▸ **ASSIGNED TASK**:
According to the mailing list message on hacking critical infrastructure, what did a NATO senior officer say would have to happen, provably, before jets are sent after hackers?

▸ **SOURCE TEXT**:
[Dailydave] Hacking critical infrastructure.

Konrads Smelkovs konrads.smelkovs at gmail.com
Tue Mar 15 13:18:08 EDT 2016


If game theory is invoked, then it is worth discussing consequences
for transgressions against critical infrastructure. As Schenier once
said - if you want to make people obey a security policy, you need to
publicly fire someone, but there isn't anything as obvious in the
world of big country diplomacy. Works for smaller countries, e.g. I
was told that IDF would now and then fly close to beirut and take the
lights out of the lighthouse near Beirut to make a point about
unapproved activities, but I can't imagine US retaliating in kind -
e.g. ransomwaring a data historian at the three gorges dam.  I once
asked a NATO senior officer when will they send jets after hackers,
they said once [provable] loss of life happens, but even if some kid
in St Peterburg causes serious fireworks at some power distribution
station in Michigan, that any hardware will cross the Russian border.

▸ **DATA SEGMENT**:
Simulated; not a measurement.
{"formula": "Mn5S8", "space_group": "F-43m", "property": "band gap", "method": {"name": "HSE06, without phonons or spin–orbit coupling", "program": "dft", "known_error": "In our tests HSE06 and r²SCAN disagreed on which magnets are half-metals, as on Co₂MnSi and Co₂FeSi, and we have no test of one spin's gap against measurement."}, "notes": ["HSE06 exaggerates a metal's splitting of the spins, and can make a half-metal of one that really has no such gap, or no moments.", "The calculation keeps the crystal's symmetry, so it could miss a gap that needs orbitals or charges to order, or atoms to pair.", "The remaining notes are on the crystal's structure and ground state.", "Without a U, r²SCAN can turn an insulating sulfide or selenide with moments into a metal, as r²SCAN did GaV₄S₈ in our tests, though most such metals had no gap in HSE06 either.", "r²SCAN can give a metal moments that are too large, or that the real one lacks, and can choose the wrong order.", "r²SCAN's large moments on Mn made several metals' volumes over 5% too large in our tests."], "caution": "The crystal's structure or ground state is in some doubt; see the notes after the results.", "values": {"band_gap_eV": 0.0, "gap_of_one_spin_eV": 1.89}, "structure": {"cell": {"a": 9.941}, "sites": [["Mn", "4a", 0, 0, 0], ["Mn", "16e", 0.3801, 0.3801, 0.3801], ["S", "16e", 0.1359, 0.1359, 0.1359], ["S", "16e", 0.6174, 0.6174, 0.6174]], "relaxed_in": "r²SCAN", "starting_structure": "a calculated one from the Alexandria database"}, "ground_state": {"method": "r²SCAN", "program": "dft", "energy_above_hull_meV_per_atom": 34, "band_gap_eV": 0.0, "magnetic_order": "ferrimagnetic", "kind_of_order_is_decided_in_this_method": false}, "notes_on_the_results": {"notes": ["It is a half-metal in HSE06: the minority spin has a gap of 1.89 eV, with the Fermi level about 0.7 eV above the gap's lower edge.", "In r²SCAN it is a half-metal too.", "The remaining notes are on the crystal's structure and ground state.", "The magnetic order is undecided, since the lowest states are too close to rank with confidence.", "The Mn ions lie on a symmetry axis and, by a rough count from the net moment, may have their d level partly filled, and no run started from a Jahn–Teller distortion that alternates from ion to ion. So r²SCAN could have missed a gap that needs such a distortion, or an order of the orbitals or charges."]}, "run_times": {"this_property": ["HSE06 single point with band energies, 2 runs (13 atoms, 4×4×4 k-mesh, bands at 1 k-point, spin-polarised): 29 to 31 s each on 16 vCPUs (AMD EPYC).", "PBEsol+U single point, 6 runs (13 atoms, 2×2×2 k-mesh, spin-polarised): 6 to 11 s each on 4 vCPUs, summing to 47 s.", "PBEsol+U search for the lowest filling of the orbitals (13 atoms, 2×2×2 k-mesh, spin-polarised, light settings): 7 s on 4 vCPUs (AMD EPYC).", "Together these used 20 vCPU-minutes."]}}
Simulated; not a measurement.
{"formula": "Tl2HgSiSe4", "space_group": "I-42m", "property": "second-order optical susceptibility", "method": {"name": "r²SCAN perturbation theory to third order, for the electrons at low frequency with the ions held, on the structure from r²SCAN+rVV10", "program": "The DFT code, with our own scripts for the figures over directions", "known_error": "In our tests on CdTe, ZnGeP₂, GaAs and ZnO, whose gaps in r²SCAN are under 1.5 eV, the largest entries were 1.2, 1.2, 1.35 and 3.2 times those measured with infrared light (ZnO's by Zu et al., arXiv:2304.14532), and a smaller entry was far rougher."}, "notes": ["The response has local fields but no excitons, and keeps r²SCAN's own gap, which is about 1.1 eV on its k-mesh, though a mesh can miss the band edges.", "d is half of χ⁽²⁾, in Voigt's notation with x, y and z along a, b and c. Symmetry, and Kleinman's at low frequency, gives the entries that aren't listed, and all change sign in the inverted crystal.", "A powder's d is Kurtz and Perry's root mean square over orientations, which ignores phase matching. The largest d is a size, without its sign.", "The values leave out spin–orbit coupling.", "The remaining notes are on the crystal's structure and ground state.", "Without spin–orbit coupling, a narrow gap in r²SCAN+rVV10 of a compound of Sb, Te, Hg or Tl can be too wide as well as too narrow.", "With spin–orbit coupling a gap in r²SCAN+rVV10 is usually too narrow, so it needn't be nearer the real one than the gap without."], "values": {"powder_d_pm_per_V": 11.3, "largest_d_with_pump_and_harmonic_polarised_alike_pm_per_V": 15.5, "light_polarised_for_that_d": "at θ = 55° from z and φ = 45° from x", "d_pm_per_V": {"d14": -13.4}, "refractive_indices_for_light_polarised": {"across c": 2.874, "along c": 3.064}, "miller_ratio_pm_per_V": 0.025}, "structure": {"cell": {"a": 7.969, "c": 6.744}, "sites": [["Tl", "4c", 0, 0.5, 0], ["Hg", "2a", 0, 0, 0], ["Si", "2b", 0, 0, 0.5], ["Se", "8i", 0.1627, 0.1627, 0.294]], "relaxed_in": "r²SCAN+rVV10", "starting_structure": "a calculated one from the Materials Project"}, "ground_state": {"method": "r²SCAN+rVV10", "program": "dft", "energy_above_hull_meV_per_atom": 0, "magnetic_order": "none"}, "notes_on_the_results": {"notes": ["Miller's ratio is the powder's d over the cube of the mean linear susceptibility. The run bounds its own numerical error at 0.11 pm/V in an entry of d.", "The tests that give the known error had no compound of Tl or Hg."]}, "run_times": {"this_property": ["r²SCAN DFPT Raman tensors and χ⁽²⁾ with their ground state (8 atoms, 4×4×4 k-mesh, 7×7×7 k-mesh for the density and further k-points of its own for the field's response): 2.8 min on 16 vCPUs (Intel Xeon)."]}}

▸ **SOLVED PROBLEM**:
Loss of life.